Seeing Robots: A central research theme at CVAP is the development of a computer based seeing agent capable of using vision in its interaction with the environment, for e.g. manoeuvring, navigating, grasping and recognizing things. This work is being implemented as "seeing robots" and addresses basic issues on gaze control, attention, figure-ground segmentation, cue integration, and recognition, as well as systems and control issues.

A second theme that underpins much of this and other work concerns early vision processing and the computation of scene characteristics. Considerable efforts are being devoted to feature and structure extraction at multiple scales. One of the goals is to develop the notion of a visual-front-end, which can provide a first processing layer for the mentioned seeing agent.

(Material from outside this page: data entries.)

Simulation summary

Ba2Zn3Ga4Al (P-4m2) by DFT (r2SCAN) → mean interband ε″ (800–2500 nm) 23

Ta₇Se₁₂ (C2/m); HSE06+D3(BJ); electronic DOS in a window of about ±0.4 eV centered on the Fermi energy 0.325 states/eV per atom
ordered Zr₀.₂₅Ti₀.₇₅O₂ (P4̄m2), neutral vacant Ti site (Va_{Ti}) (site 1 of 2), 48-atom simulation cell, with respect to the elemental phases; HSE06 (remark: doubtful: it includes the strain energy of another functional's geometry); defect formation energy 17.3 eV
Ta₂VN₃ (R32); LDA; electronic DOS in a window of about ±0.4 eV centered on the Fermi energy 0.133 states/eV per atom; shear modulus (VRH average) 261.7 GPa; Hill-averaged Young's modulus 639.2 GPa; highest Γ-point phonon frequency of the simulation cell 659.9 cm-1; Poisson's ratio from the Hill-averaged bulk and shear moduli 0.221; longitudinal wave speed cL in a polycrystal 7.528 km/s
Hf₃N(112̄0) slab (P6₃22), thickness t = 13.8 Å; optPBE-vdW (remark: doubtful: it includes the strain energy of another functional's geometry); E_surf 2.6 J/m2
AuTlS₂ (P4/mbm); PBE0; calculated widest gap in the density of states around EF 1.247 eV; calculated electronic gap between occupied and empty levels 1.247 eV
Cr₂CuC (Pmmn); PBEsol (remark: doubtful: the average over energy may be far from the value at the Fermi level itself, and can even change the other way); electronic DOS in a window of about ±0.4 eV centered on the Fermi energy 0.898 states/eV per atom
Ag5Se (P-62m), (10-10) surface, 8.7 Å film; LDA (remark: doubtful: it includes the strain energy of another functional's geometry); E_surf 1.0 J/m2
Ta₃WMo₂(100) slab (Cmmm), thickness t = 4.6 Å; EAM (force field); E_surf 2.2 J/m2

Visual Navigation: Another central topic deals with the derivation geometric invariants and their use in deriving scene structure and in tasks such as visual navigation. Properties invariant under perspective and projective transformations can be used to establish image correspondence and to tracking. They also provide a means for model indexing in visual recognition. The latter problem is also studied using other approaches, e.g. based on appearance and also involving learning. The overall goal is to include also these techniques and capabilities in our long-term work on the seeing agent.

In addition to these efforts the group is also developing frameworks and computational environments for performing geometric reasoning and analysis as well as for representing geometric objects such as surfaces and volumes. This work has potential applications in computer vision but is also aimed at the study and teaching of geometry as such.